INVESTIGADORES
GARCIA Esteban Andres
artículos
Título:
The Tool as an Extension of the Body: The Technological Illusion
Autor/es:
GARCÍA, ESTEBAN ANDRÉS
Revista:
Outis
Editorial:
Society for Phenomenology and Media. National University, California
Referencias:
Lugar: La Jolla, California; Año: 2004 vol. 2 p. 49 - 60
Resumen:
The phenomenology of the lived body -particularly in the works of M. Merleau-Ponty- revitalized the old Aristotelian doctrine of the tool as an extension of the body´s potentialities (in Freud´s terms: man is a kind of god by means of his technical prosthesis). Leroi-Gourhan´s paleoanthropology showed that technical evolution, from the first cutters and axes to "intelligent" machines, can be conceived as a progressive exteriorization of bodily movements, motive power, and behavioural programs. Nevertheless, we know that in the modern age, by means of a particular inversion, the conception and research of the human body has relied on the model of one of its particular "extensions", the machine. The tool has provided, as Heidegger observed, the categories with which we think of physis in general, that which has not been constructed, including the body.

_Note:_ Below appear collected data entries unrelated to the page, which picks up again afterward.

First-principles data

crystal	symmetry	case	functional	remark	result	measured
CSb$_3$	P321, trigonal	-	r²SCAN+rVV10	-	net magnetic moment 0.00 μB/atom	-
ZnNiSb2O5	P1	-	r²SCAN+U+rVV10	-	density 5.93 g/cm³; energy above competing phases 63 meV/atom	-
BaV$_2$F$_{12}$	Fd$\bar{3}$, cubic	-	hybrid DFT (HSE06)	-	formation energy -3.07 eV/atom	-
Ba$_2$Cu$_2$Se$_3$	Pbam, orthorhombic	-	hybrid DFT (HSE06)	-	net magnetic moment 0.00 μB/atom	-
O-form diphosphorus pentoxide	-	-	DFT (r2SCAN)	-	shear modulus 25 GPa; Young's modulus 64 GPa	P2O5 (amorphous): shear modulus 12.1 GPa, Young's modulus 31.3 GPa (293 K)
TiP$_3$N$_6$	P2$_1$, monoclinic	-	r²SCAN+rVV10	-	density 3.56 g/cm³; energy above competing phases 19 meV/atom; cohesive energy 5.22 eV/atom	-
HfNbMn$_4$	P6$_3$mc, hexagonal	-	DFT (PBEsol)	-	density 10.36 g/cm³; energy above competing phases 6 meV/atom; states at Fermi level 1.51 per eV per atom	-
Na$_3$MgTaO$_5$	P$\bar{1}$, triclinic	-	r²SCAN+rVV10	-	bulk modulus 106 GPa	-
GeNb$_2$O$_7$	C2/c, monoclinic	-	r²SCAN+rVV10	-	net magnetic moment 0.00 μB/atom	-
Nb2W3Mo4	P-3m1	(10-12) surface	DFT (r2SCAN)	-	surface energy 3.28 J/m2	-
BaLa$_3$Y$_2$ScHfO$_{12}$	P1, triclinic	($\bar{1}$12) surface	DFT (r2SCAN)	-	surface energy 1.22 J/m2	-
AlHfVO$_6$	P2$_1$/m, monoclinic	-	DFT (r2SCAN)	-	formation energy -3.09 eV/atom	-
DyAl$_2$PBr$_6$	P3, trigonal	-	r²SCAN+rVV10	4f levels left out	calculated least direct gap 1.12 eV	-
Fe$_5$Co$_4$Sn	R$\bar{3}$m, rhombohedral	double counting: fixed, bands: pbesol, kelvin: 600	PBEsol+DMFT at 600 K with a fixed double counting, paramagnetic	-	paramagnet's gap by DMFT 0.0 eV; paramagnet's largest lasting local moment along one axis by DMFT 2.48 μB; largest instantaneous local moment along one axis by DMFT 2.70 μB	-
MgV2O6	Cmce	-	hybrid DFT (HSE06)	-	calculated least direct gap 4.40 eV	-
Ca2Mg3CdNiS7	P1	-	DFT (r2SCAN)	-	formation energy -1.52 eV/atom	-
ZrTi$_2$N$_4$	Fd$\bar{3}$m, cubic	-	DFT (r2SCAN)	-	formation energy -1.62 eV/atom	-
Co5Pt	R32	-	DFT (r2SCAN)	-	largest atomic moment 2.00 μB; magnetisation 1.60 T; size of the spin polarisation at Fermi level 63 %; lead of parallel spins over the best other order 155 meV per magnetic atom	-
Mn$_2$NiCu	I4/mmm, tetragonal	-	DFT (r2SCAN)	-	shear modulus 77 GPa; Young's modulus 195 GPa	-
BeSiBN3	C222	-	DFT (r2SCAN)	-	net magnetic moment 0.00 μB/atom	-
ScFe$_4$Al$_8$	I4/mmm, tetragonal	-	DFT (r2SCAN)	-	net magnetic moment 0.51 μB/atom	-
BaLaCu$_2$O$_4$	Pmma, orthorhombic	-	PBE0	-	largest atomic moment 0.68 μB; magnetisation 0.00 T; lead of parallel spins over the best other order -188 meV per magnetic atom	-
beryllium bromide	Pmc2$_1$, orthorhombic	-	rev-vdW-DF2	-	density 3.85 g/cm³	BeBr2 (orthorhombic, Ibam): density 3.465 g/cm³ (298 K)
Tl$_2$In$_2$Se$_3$	P$\bar{6}$2m, hexagonal	(11$\bar{2}$2) surface	r²SCAN+rVV10	-	surface energy 0.44 J/m2	-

First-principles data

crystal & theory & remark & result \\
\hline
BN/WSe2 heterobilayer & HSE06 with r2SCAN's spin-orbit shift & - & computed lower sheet's gap 1.72 eV; computed upper sheet's gap 5.65 eV \\
Mo0.5W0.5S2/MoSe2 heterobilayer & HSE06 with r2SCAN's spin-orbit shift & - & computed lower sheet's gap 1.79 eV; computed upper sheet's gap 2.05 eV \\
BiTeI/PbI2 heterobilayer & HSE06 with r2SCAN's spin-orbit shift & - & computed lower sheet's gap 2.54 eV; computed upper sheet's gap 1.17 eV \\
Bi2Te2Se/In2Se3-tet heterobilayer & HSE06 with r2SCAN's spin-orbit shift & - & computed lower sheet's gap 1.50 eV \\
LaOCl/antimonene heterobilayer & HSE06 with r2SCAN's spin-orbit shift & - & computed lower sheet's gap 1.47 eV; computed upper sheet's gap 5.90 eV \\
In2Se3-oct/ZrSe2 heterobilayer & HSE06 with r2SCAN's spin-orbit shift & - & computed lower sheet's gap 1.08 eV; computed upper sheet's gap 1.50 eV \\
SnO/Mo0.75W0.25Se2 heterobilayer & HSE06 with r2SCAN's spin-orbit shift & - & computed lower sheet's gap 1.78 eV; computed upper sheet's gap 3.96 eV \\
PtSTe/MoSe2 heterobilayer & HSE06 with r2SCAN's spin-orbit shift & - & computed lower sheet's gap 1.79 eV; computed upper sheet's gap 1.23 eV \\
CF/GeS heterobilayer & HSE06 with r2SCAN's spin-orbit shift & - & computed lower sheet's gap 2.38 eV; computed upper sheet's gap 4.91 eV \\
SnO/WS2 heterobilayer & HSE06 with r2SCAN's spin-orbit shift & - & computed lower sheet's gap 2.04 eV; computed upper sheet's gap 3.96 eV \\
Mo0.75W0.25Se2/PtS2 heterobilayer & HSE06 with r2SCAN's spin-orbit shift & - & computed lower sheet's gap 2.62 eV; computed upper sheet's gap 1.78 eV \\
HfSeS/ZrS2 heterobilayer & HSE06 with r2SCAN's spin-orbit shift & - & computed lower sheet's gap 1.98 eV; computed upper sheet's gap 1.41 eV \\
PbO on MoTe2 & HSE06 with r2SCAN's spin-orbit shift & - & computed lower sheet's gap 1.37 eV; computed upper sheet's gap 3.56 eV \\
BiTeI on HfSeS & HSE06 with r2SCAN's spin-orbit shift & - & computed lower sheet's gap 1.41 eV; computed upper sheet's gap 1.17 eV \\
GaSe/HfNBr heterobilayer & HSE06 with r2SCAN's spin-orbit shift & - & computed lower sheet's gap 2.97 eV; computed upper sheet's gap 2.98 eV \\
MgAl2S4/HfS3 heterobilayer & HSE06 with r2SCAN's spin-orbit shift & - & computed lower sheet's gap 1.94 eV; computed upper sheet's gap 3.02 eV \\
BiOI on SnSb2Te4 & HSE06 with r2SCAN's spin-orbit shift & - & computed lower sheet's gap 0.585 eV; computed upper sheet's gap 2.01 eV \\
YOI on WTeSe & HSE06 with r2SCAN's spin-orbit shift & - & computed lower sheet's gap 1.49 eV; computed upper sheet's gap 4.44 eV \\
MoSTe/ZrS2 heterobilayer & HSE06 with r2SCAN's spin-orbit shift & unreliable, as it has next to no gap & computed lower sheet's gap 1.98 eV; computed upper sheet's gap 1.49 eV \\
MoSe2 on BiBrTe & HSE06 with r2SCAN's spin-orbit shift & - & computed lower sheet's gap 1.41 eV; computed upper sheet's gap 1.79 eV \\
WSTe on BiTeBr & HSE06 with r2SCAN's spin-orbit shift & unreliable, as it has next to no gap & computed lower sheet's gap 1.41 eV; computed upper sheet's gap 1.65 eV \\
CdBr2 on HfSeS & HSE06 with r2SCAN's spin-orbit shift & - & computed lower sheet's gap 1.41 eV; computed upper sheet's gap 4.38 eV \\
HfS2/PtSTe heterobilayer & HSE06 with r2SCAN's spin-orbit shift & unreliable, as it has next to no gap & computed lower sheet's gap 1.23 eV; computed upper sheet's gap 2.01 eV \\
SnSe2/MoSi2N4 heterobilayer & HSE06 with r2SCAN's spin-orbit shift & - & computed lower sheet's gap 2.40 eV; computed upper sheet's gap 1.45 eV \\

The inversion even purports more tangible aspects: if the tool and the machine arose as extensions of bodily capacities, the body of the industrial worker in on the contrary, according to Marx, the "living appendix of the machine". Our contemporary technological world, which we find already constituted and whose vertiginous development goes on according to projects beyond our will and understanding, shows these illusions and ambiguities: the advantages of extending the possibilities of our bodies organizes at the same time new ways of alienation and control.